DICKINSON: Not to mention...
BODETT: Knocking on Heaven's door, he didn't have change at all.
(LAUGHTER)
SAGAL: Tangled up in my seatbelt.
GROSZ: Is that something that happens to old people?
SAGAL: Yeah, like I can't - how does this work?
GROSZ: Oh man.
SAGAL: Because you remember, his real name is Bob Zimmerman. He's an old Jewish man now.
(LAUGHTER)
GROSZ: She said I'll give you some nice Gefilte fish.
(LAUGHTER)
DICKINSON: I don't know.
GROSZ: It's not a song pun, it's just something you get from coming in.
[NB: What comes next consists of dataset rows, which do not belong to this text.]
{"formula": "rutile tin dioxide", "case": "-2.25% biaxial strain parallel to (100), zero out-of-plane strain", "xc": "HSEsol", "calculated minimum direct band gap [eV]": 3.387, "expt.": "unstrained SnO2 (P42/mnm): band gap 3.5 eV (approximate)"}
{"formula": "CuAg2In2", "sg": "P-3m1", "xc": "vdW-DF2", "remark": "doubtful: it includes the strain energy of another functional's geometry", "formation energy [eV/atom]": 0.26}
{"formula": "Rh5Co", "sg": "P4/mmm", "xc": "PBEsol+DMFT", "largest paramagnetic-state d-shell local moment at long times [Bohr magnetons]": 0.903, "instantaneous d-shell moment (maximum over sites) [Bohr magnetons]": 1.728, "quasiparticle mass renormalisation": 1.627}
{"formula": "BiAsSe3", "sg": "P2_1/m", "xc": "AM05", "remark": "doubtful", "harmonic mean of the directional hole effective masses [m_e]": 0.672}
{"formula": "NpSe", "sg": "Fm-3m", "xc": "PET-OMat-S (machine-learned potential)", "bulk modulus B [GPa]": 70, "expt.": "bulk modulus 60 GPa"}
{"formula": "Pd5S5O3", "sg": "Cm", "xc": "r²SCAN", "formation energy [eV/atom]": -0.25}
{"formula": "Nb4GeC3", "sg": "P6_3/mmc", "xc": "GGA-PBEsol", "electronic DOS in a window of about ±0.4 eV centered on the Fermi energy [states/eV per atom]": 0.411}
{"formula": "Sr2P2O5", "sg": "Immm", "xc": "MACE-MPA-0 (machine-learned potential)", "remark": "doubtful: it relaxed to a cell whose proportions differ from the given one's by over 8%", "V/N [Å³/atom]": 19.7}
{"formula": "Ni2PdSn", "sg": "Ama2", "case": "at 4 GPa", "xc": "DFT-LDA", "calculated bandgap [eV]": 0.00}
{"formula": "tetragonal calcium titanate", "case": "under uniaxial strain of -1.5% in the [001] direction", "xc": "HSE", "V/N [Å³/atom]": 11.1, "expt.": "unstrained CaTiO3 (I4/mcm): volume 11.76 Å³/atom (298 K, diffraction)"}
{"formula": "Pt3Ag2Cu2", "sg": "I4mm", "xc": "GGA-PBEsol", "formation energy [eV/atom]": -0.02}
{"formula": "K2HgGeSe4", "sg": "I-42m", "xc": "GGA-PBEsol", "formation energy [eV/atom]": -0.69}
{"formula": "Mg2SnO4", "sg": "Cmc21", "xc": "r²SCAN", "average electron effective mass [m_e]": 0.32}
{"formula": "Au3Ag6Sn2Bi", "sg": "P3m1", "xc": "PET-OMat-S (machine-learned potential)", "lowest zone-centre optic mode frequency (negative when imaginary) [cm⁻¹]": 13.47}
{"formula": "Heusler FeCo2Ge", "sg": "Fm-3m", "case": "-2% biaxial strain in the (110) plane", "xc": "PBEsol+DMFT", "largest paramagnetic-state d-shell local moment at long times [Bohr magnetons]": 2.528, "instantaneous d-shell moment (maximum over sites) [Bohr magnetons]": 2.727}
{"formula": "cubic perovskite barium titanate", "case": "at 4 GPa", "xc": "r²SCAN", "remark": "doubtful", "harmonic mean of the directional hole effective masses [m_e]": 1.172}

SAGAL: I know. Peter, every time a blizzard is forecast, people freak out. They raid grocery stores, stock up on bottled water, and last weekend in Manhattan at least, in New York, some people even do what as they prepare for blizzard?
GROSZ: People...
SAGAL: I'll give you a hint. Man seeking woman for long walks on the beach inside my tiny, cramped New York studio.
GROSZ: They wanted to make sure they had sexual relations?
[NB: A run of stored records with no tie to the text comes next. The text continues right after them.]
First-principles data

compound; symmetry; system; expt.; method; bulk modulus K [GPa]
TaMoN2; P-6m2; -; -; PET-OMat-S (machine-learned potential); 354
NaInO2; R-3m; -; -; DFT (LDA); 110
Ta2CoNi; Pmmm; -; -; DFT-PBEsol; 235
fluorite-type PtSn2; Fm-3m; -; -; PET-OMAD-S (machine-learned potential); 93
GaP; -; -; bulk modulus 88.2 GPa (zincblende, ultrasonic); DFT-PBEsol; 85
zinc-blende ZnS; F-43m; +1% uniaxial strain along [110]; unstrained ZnS (zincblende, F-43m): bulk modulus 77.6 GPa; DFT-PBEsol; 78
Nb; -; -; bulk modulus 169 GPa (bcc); DFT-PBE; 171
TiTaMo2; Fm-3m; -; -; DFT-PBEsol; 214
rocksalt NaBr; -; -; bulk modulus 22.6 GPa (4.2 K); DFT-PBEsol; 22
W2PtAl5; P4/mmm; -; -; DFT-PBEsol; 173
Ti4CN2; I4/mmm; -; -; PET-MAD-S 1.6 (machine-learned potential); 203
Al2NP; P3m1; -; -; DFT-PBEsol; 117
KTaO3; Pm-3m; -; bulk modulus 235 GPa (cubic perovskite, adiabatic); r²SCAN+rVV10; 215
GaAl2P2As; I-4m2; -; -; DFT-PBEsol; 81
Mo2CGe; P-6m2; -; -; DFT-r2SCAN; 257
Na3YLu2S6; C2/m; -; -; DFT-PBEsol; 51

SAGAL: Pretty much. They wanted blizzard buddies.
(SOUNDBITE OF BELL)
DICKINSON: Oh my God.
SAGAL: As soon as Winter Storm Juno was forecast, hundreds of men post personal ads. They promised things like hot chocolate, cuddling, lots of Netflix. But this is probably not a good idea for the women because the men you're going to find doing this - the human equivalent of that last sad loaf of bread.
DICKINSON: On the shelf.
SAGAL: On the shelf.
GROSZ: That during the hoarding, nobody wanted to buy.
SAGAL: Exactly.
GROSZ: It sounds like something that like, if you were a young girl moving to the city, your mother would be like, now if somebody puts out an ad that they want a blizzard buddy, don't go.
(LAUGHTER)
GROSZ: That's not a real thing. You're gullible, Marsha. You're going to fall for this.